As you make your way under the bridge to the par-4 12th, players get to the real meat and potatoes of the golf course. The demanding 12th plays at about 410-yards from the tips and requires a solid left to right tee shot. A fairway bunker on the left is a good aiming point for those who favor a left to right ball flight. A downhill approach will follow and a good chance for birdie.
One of the major changes to the routing occurred at No. 13. A bunker was removed from the left side of the fairway and the green was moved about 40 yards back and to the left. This makes the framing and sightlines of the hole a little more dynamic and opens the fairway up a bit more. Another slight cut tee shot is the play, but those that favor a right to left ball flight won’t have any issues either.
The long par-3 14th plays back uphill to an expansive green but will usually play directly downwind as it runs south to north. With a little breeze behind, the shot should play the number, but with light or north wind, plan to add an extra club to prevent coming up short.
No. 15 also got a facelift, with new turf and some additional irrigation and drainage. The hole plays pretty straightforward with a creek that crosses the fairway that could pose a threat to longer hitters off the tee. A fairway hit should leave a short iron into the green.
The final three holes at Iron Horse will test even the best players. No. 16 is a dogleg left that features a large water feature on the right. Big drivers of the golf ball can cut over the corner trees and leave a potential short iron. But miss even a little right, and the tee shot could run through the fairway to a watery grave. An iron or hybrid off the tee is a smart play, but this will leave a much longer approach.
I absolutely love the par-3 17th, which is the final par-3 on this layout. It plays right around 200 yards from the tips and again fights a bit of a crosswind. Water guards the green short, but even those hit a little heavy should be enough to carry it. The green slopes from right to left, and some flowing earth bunkers will catch anything right of the green. It’s a picturesque hole and one of my favorites out there.
The final test at Iron Horse is a tough par 4. An elevated tee shot gives players full survey of the land in front of them and really frames the slight dogleg right. Some tree removal and pruning has opened up the landing area, but it is still a tough nut to crack. A creek that crosses at about 245 yards can make this a tough carry for the non-bomber. The long hitters can aim at the left greenside bunker as a target and feather a cut off of it to the middle of the fairway. From there, a solid iron leaves a final chance at a birdie.

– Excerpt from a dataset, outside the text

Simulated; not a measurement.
{"formula": "CaSn(PO4)2", "space_group": "C2/m", "property": "phonon spectrum", "method": {"name": "harmonic phonons by finite displacements in r²SCAN", "program": "Our DFT code for the forces and phonopy 4.13 for the interpolation, with our own scripts for the force constants and sums", "known_error": "In our tests of r²SCAN, 11 of 136 crystals with a measured structure had an imaginary mode, and in 7 crystals whose lowest mode was at 20i to 73i cm⁻¹, VASP's lay within 9 cm⁻¹ of it."}, "notes": ["The force constants are from frozen waves at 9 distinct wavevectors, on a superlattice that is at least 10 Å across.", "The LO–TO splitting is from Born charges and ε∞ found by perturbation theory in our DFT code with r²SCAN.", "The optical frequencies at Γ are without the shift of the longitudinal modes.", "The zone's boundary is listed only where a wave doubles the cell.", "The dispersion's lines are in the reciprocal axes of the conventional cell, and run from Γ up to the wave that doubles the primitive cell. A point with * is interpolated, which is least sure for the lowest branches, and can make a real mode imaginary. At ζ = 0 the longitudinal modes have their shift for that direction.", "A negative frequency is an imaginary one.", "Wavevectors q are in the reciprocal axes of the conventional cell.", "The values leave out spin–orbit coupling.", "The remaining notes are on the crystal's structure and ground state.", "The gap in r²SCAN is typically 20 to 30% too narrow, by our tests."], "caution": "Some of these results are doubtful; see the notes after them.", "values": {"has_imaginary_modes": true, "most_imaginary_frequency_cm-1": -47, "most_imaginary_at": "q = (0, 0, 1/2)", "highest_frequency_cm-1": 1232, "optical_frequencies_at_gamma_cm-1": [22, 133, 149, 151, 158, 185, 212, 217, 229, 269, 270, 278, 301, 374, 386, 422, 433, 478, 487, 535, 540, 555, 560, 652, 668, 915, 937, 954, 957, 1029, 1048, 1152, 1219], "highest_longitudinal_frequency_at_gamma_cm-1": 1231, "frequencies_at_zone_boundary_cm-1": {"q = (0, 0, 1/2)": [-47, 63, 74, 97, 120, 134, 143, 160, 198, 208, 212, 222, 274, 283, 289, 302, 381, 404, 425, 443, 479, 486, 536, 539, 555, 561, 666, 685, 915, 937, 952, 961, 1028, 1054, 1223, 1227], "q = (1, 0, 1/2)": [-39, 80, 108, 134, 146, 170, 180, 180, 187, 207, 224, 255, 256, 269, 274, 299, 323, 357, 425, 455, 463, 504, 541, 560, 561, 566, 642, 681, 921, 944, 980, 983, 1059, 1118, 1171, 1190], "q = (1, 0, 0)": [35, 39, 99, 118, 146, 165, 171, 176, 214, 214, 230, 231, 254, 272, 291, 308, 316, 358, 431, 455, 456, 503, 544, 549, 560, 575, 655, 669, 922, 944, 978, 986, 1057, 1127, 1165, 1192], "q = (1/2, 1/2, 0)": [37, 90, 98, 144, 145, 159, 172, 202, 209, 220, 226, 250, 270, 286, 291, 315, 325, 367, 415, 425, 484, 498, 531, 552, 568, 581, 645, 668, 932, 948, 979, 992, 1045, 1121, 1176, 1180], "q = (1/2, 1/2, 1/2)": [83, 94, 125, 130, 150, 162, 173, 188, 207, 210, 242, 245, 266, 276, 297, 302, 322, 372, 416, 424, 488, 496, 532, 550, 560, 585, 658, 661, 933, 945, 990, 991, 1043, 1096, 1182, 1188]}, "dispersion_cm-1": {"(ζ, 0, 0)": {"ζ = 0": [0, 0, 0, 22, 133, 149, 151, 158, 193, 212, 217, 229, 270, 275, 301, 333, 374, 386, 422, 445, 478, 487, 540, 555, 560, 562, 653, 668, 915, 937, 954, 980, 1029, 1128, 1172, 1219], "ζ = 1/2*": [24, 55, 75, 111, 136, 142, 153, 171, 190, 216, 231, 235, 261, 271, 304, 306, 350, 368, 428, 453, 464, 498, 541, 551, 561, 569, 647, 674, 919, 940, 973, 982, 1038, 1130, 1167, 1206], "ζ = 1": [35, 39, 99, 118, 146, 165, 171, 176, 214, 214, 230, 231, 254, 272, 291, 308, 316, 358, 431, 455, 456, 503, 544, 549, 560, 575, 655, 669, 922, 944, 978, 986, 1057, 1127, 1165, 1192]}, "(0, ζ, 0)": {"ζ = 0": [0, 0, 0, 70, 137, 149, 151, 158, 185, 217, 229, 230, 269, 278, 301, 347, 374, 386, 422, 433, 487, 487, 535, 540, 555, 566, 652, 668, 915, 954, 957, 1029, 1048, 1089, 1152, 1219], "ζ = 1/2*": [75, 85, 111, 143, 146, 159, 172, 186, 213, 222, 237, 253, 261, 274, 294, 312, 345, 352, 410, 430, 481, 498, 531, 555, 574, 576, 656, 656, 937, 943, 979, 1009, 1042, 1114, 1168, 1188], "ζ = 1": [35, 39, 99, 118, 146, 165, 171, 176, 214, 214, 230, 231, 254, 272, 291, 308, 316, 358, 431, 455, 456, 503, 544, 549, 560, 575, 655, 669, 922, 944, 978, 986, 1057, 1127, 1165, 1192]}, "(0, 0, ζ)": {"ζ = 0": [0, 0, 0, 22, 133, 151, 151, 158, 208, 212, 217, 229, 269, 270, 301, 310, 374, 403, 422, 445, 478, 487, 536, 540, 555, 560, 668, 683, 915, 937, 954, 959, 1029, 1054, 1219, 1231], "ζ = 1/4*": [-30, 38, 47, 64, 132, 138, 155, 161, 200, 205, 219, 226, 270, 277, 300, 302, 378, 404, 423, 444, 479, 487, 536, 540, 555, 560, 667, 684, 915, 937, 953, 960, 1028, 1054, 1221, 1229], "ζ = 1/2": [-47, 63, 74, 97, 120, 134, 143, 160, 198, 208, 212, 222, 274, 283, 289, 302, 381, 404, 425, 443, 479, 486, 536, 539, 555, 561, 666, 685, 915, 937, 952, 961, 1028, 1054, 1223, 1227]}}, "density_of_states": {"bin_width_cm-1": 100, "percent_of_modes": [7, 16, 18, 8, 10, 12, 6, 0, 0, 11, 4, 6, 1], "percent_imaginary": 0.3}, "mean_frequency_cm-1": null, "zero_point_energy_meV_per_atom": null, "vibrational_entropy_J_per_K_mol_atoms": null, "isochoric_heat_capacity_J_per_K_mol_atoms": null}, "structure": {"cell": {"a": 7.995, "b": 5.278, "c": 7.177, "beta": 91.45}, "sites": [["Ca", "2a", 0, 0, 0], ["Sn", "2c", 0, 0, 0.5], ["P", "4i", 0.3613, 0, 0.7274], ["O", "4i", 0.247, 0, 0.5527], ["O", "4i", 0.2791, 0, 0.9124], ["O", "8j", 0.0257, 0.2588, 0.2861]], "relaxed_in": "r²SCAN", "starting_structure": "a calculated one, made by putting other elements into a structure from the Materials Project or the Crystallography Open Database and relaxing it with the learned potential PET-OMat"}, "ground_state": {"method": "r²SCAN", "program": "our DFT code", "energy_above_hull_meV_per_atom": 2, "magnetic_order": "none"}, "notes_on_the_results": {"notes": ["There are imaginary modes at 3 of the 9 wavevectors that were calculated. The lowest calculated mode is 47i cm⁻¹ at q = (0, 0, 1/2). It has 52% of its kinetic energy on O and 48% on Ca. Ca moves furthest. So the crystal would distort at 0 K, unless zero-point motion prevents it. Heat can make such a structure stable, which harmonic phonons can't show.", "The sums over the modes don't count as values, since they need every mode to be real. With every imaginary mode, which is 0.3% of all, taken as a real one of the same size, the sums over the zone give a mean frequency of 485 cm⁻¹, a zero-point energy of 90.2 meV per atom, and at 298 K an entropy of 16.9 and a heat capacity of 16.4 J/(K·mol of atoms). The lowest gap in the spectrum runs from 404 to 410 cm⁻¹."]}, "run_times": {"this_property": ["Our DFT code, r²SCAN single point, 27 runs (12 atoms, 96 k-points): 12 to 18 s each on 4 vCPUs (AMD EPYC), summing to 6.8 min.", "Our DFT code, r²SCAN single point, 115 runs: from 6 s (24 atoms, 48 k-points) to 31 s (48 atoms, 24 k-points) on 16 vCPUs, summing to 26 min.", "Our DFT code, r²SCAN DFPT permittivity and Born charges with their ground state (12 atoms, 60 k-points, further k-points of its own for the field's response): 7 s on 16 vCPUs (AMD EPYC).", "phonopy, phonon spectrum and thermal properties from given force constants (12 atoms): 4 s on 4 vCPUs (AMD EPYC).", "phonopy, phonon density of states from given force constants (12 atoms): 2 s on 4 vCPUs (AMD EPYC).", "phonopy, phonon dispersion from given force constants (12 atoms): 2 s on 4 vCPUs (AMD EPYC).", "Together these used 7.5 vCPU-hours."]}}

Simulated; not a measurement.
{"formula": "SrFeCoGe2", "space_group": "I-4m2", "property": "surface energy and work function", "of": {"face": "(1 0 1)", "terminations": ["Ge, with Co at 0.43 Å beneath it as cut", "Ge, with Fe at 0.44 Å beneath it as cut"]}, "method": {"name": "r²SCAN on a slab", "program": "dft", "known_error": "In our r²SCAN tests on four faces of Fe and Ni, work functions were 0.25 to 1.0 eV too low, and Fe's mean surface energy matched measurement; other magnets' are untested."}, "notes": ["The slab was started in the crystal's magnetic order, and no other was tried at the face.", "The surface stress is rough: in our test on one face of a metal, it went from 0.8 to 1.9 N/m with the mesh and the thickness.", "The moments are sizes, for each element's outermost atoms, however deep those lie. Each is within a sphere whose radius is about 0.4 of its atom's shortest bond, so a change in that bond at the face changes the value by that alone.", "The cut breaks 16.9 Sr–Ge (3.27 to 3.30 Å), 8.4 Fe–Co (2.92 to 2.96 Å), 4.2 Co–Ge (2.40 Å), 4.2 Fe–Ge (2.40 Å), 4.2 Sr–Co (3.37 Å) and 4.2 Sr–Fe (3.37 Å) bonds per nm², for the two new faces together.", "The slab's two sides differ, so its energy and stress are their means, and any pair of numbers is in the order of the terminations.", "The slab is bare and stoichiometric. A learned potential (PET-OMat) chose its cut and starting positions, from which r²SCAN relaxed it, with its middle held. A reconstruction may have been missed, and no other thickness was tried.", "The remaining notes are on the crystal's structure and ground state.", "r²SCAN puts the magnetic metals Cr, Fe and Co too low in energy beside many of their compounds, so one that has been made can seem unstable, most of all where that element is among its competing phases.", "r²SCAN can give a metal moments that are too large, or that the real one lacks, and can choose the wrong order."], "caution": "The crystal's structure or ground state is in some doubt; see the notes after the results.", "structure": {"cell": {"a": 4.163, "c": 10.591}, "sites": [["Sr", "2a", 0, 0, 0], ["Fe", "2c", 0, 0.5, 0.25], ["Co", "2d", 0, 0.5, 0.75], ["Ge", "4e", 0, 0, 0.3622]], "relaxed_in": "r²SCAN", "starting_structure": "a calculated one from the Alexandria database", "slab": {"atoms": 30, "thickness_A": 11.6, "surface_cell": {"a": 6.07, "b": 8.33, "gamma": 69.7}}}, "values": {"mean_surface_energy_J_per_m2": 1.16, "work_function_eV": [4.53, 4.54], "mean_tensile_surface_stress_averaged_over_directions_N_per_m": 0.2, "outer_atoms_move_out_from_slab_middle_A": [{"Ge": 0.06}, {"Ge": -0.02}], "moment_within_spheres_of_topmost_atoms_μB": [{"Co": 1.5, "Fe": 2.63}, {"Co": 1.37, "Fe": 2.32}], "their_moment_within_spheres_in_the_crystal_μB": [{"Co": 1.34, "Fe": 2.56}, {"Co": 1.34, "Fe": 2.56}]}, "ground_state": {"method": "r²SCAN", "program": "dft", "energy_above_hull_meV_per_atom": 142, "magnetic_order": "antiferromagnetic"}, "notes_on_the_results": {"notes": ["Another cut of this face gives 1.22 J/m², as the mean of its two sides.", "The remaining notes are on the crystal's structure and ground state.", "In its magnetic order, a distortion strains the crystal by up to 0.7%, which is averaged out in the structure that is given."]}, "run_times": {"this_property": ["The learned potential PET-OMat, first guess at the structure, which DFT may not use (10 atoms): 8 s on 4 vCPUs (AMD EPYC).", "The learned potential PET-OMat, screening and relaxations of candidate slabs, 3 runs (at most 96 atoms): from 63 s (1 face) to 2.8 min (12 faces) on 16 vCPUs (AMD EPYC), summing to 6.2 min.", "r²SCAN relaxation in a fixed cell, 4 runs (spin-polarised, cell with vacuum): from 2.1 min (30 atoms, 30 k-points, 6 steps) to 6.4 min (40 atoms, 25 k-points, 7 steps) on 16 vCPUs, summing to 14 min.", "r²SCAN relaxation in a fixed cell (80 atoms, 15 k-points, spin-polarised, cell with vacuum, 8 steps): 24 min on 32 vCPUs (Intel Xeon).", "r²SCAN single point, 9 runs (spin-polarised): from 2.2 min (10 atoms, 1,300 k-points) to 30 min (80 atoms, 28 k-points, cell with vacuum) on 16 vCPUs (Intel Xeon), summing to 82 min.", "Together these used 40 vCPU-hours.", "These runs were for 5 cuts of its faces together."]}}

The clubhouse and landscaping around it also got an upgrade and provides everything a player would need pre or post-round. And for my money, Iron Horse boasts one of the most unique logos in the area, so definitely consider picking up a cap or shirt with the distinct locomotive.
Another great addition to the course is the “legends of golf” mural on the large wall between No. 6 and No. 7. The mural, which features Annika Sorenstam, Byron Nelson, Kathy Whitworth, Jack Nicklaus, Tiger Woods and Arnold Palmer, is a great photo op as you make your way under the 820 bridge.
And don’t forget to stop for group photos near one of the three cabooses scattered across the property. One sits near the pavilion next to the clubhouse, another is near the 9th green and 7th tee, and the final one is next to the 15th green. They definitely reinforce the courses railroad-centric branding.
The update at Iron Horse was much needed and it has now worked its way back into the conversation for best course for the value in the Metroplex. If it has been a while since you made the trip to North Richland Hills, be sure to add this one back on your must-play list. You’ll love the changes.
“I’ve got two granddaughters who are into golf now and I talked to my wife about bringing them out here for sure. I want to be a good experience for them and everybody.” Brauer said.
A good experience for everybody. We agree.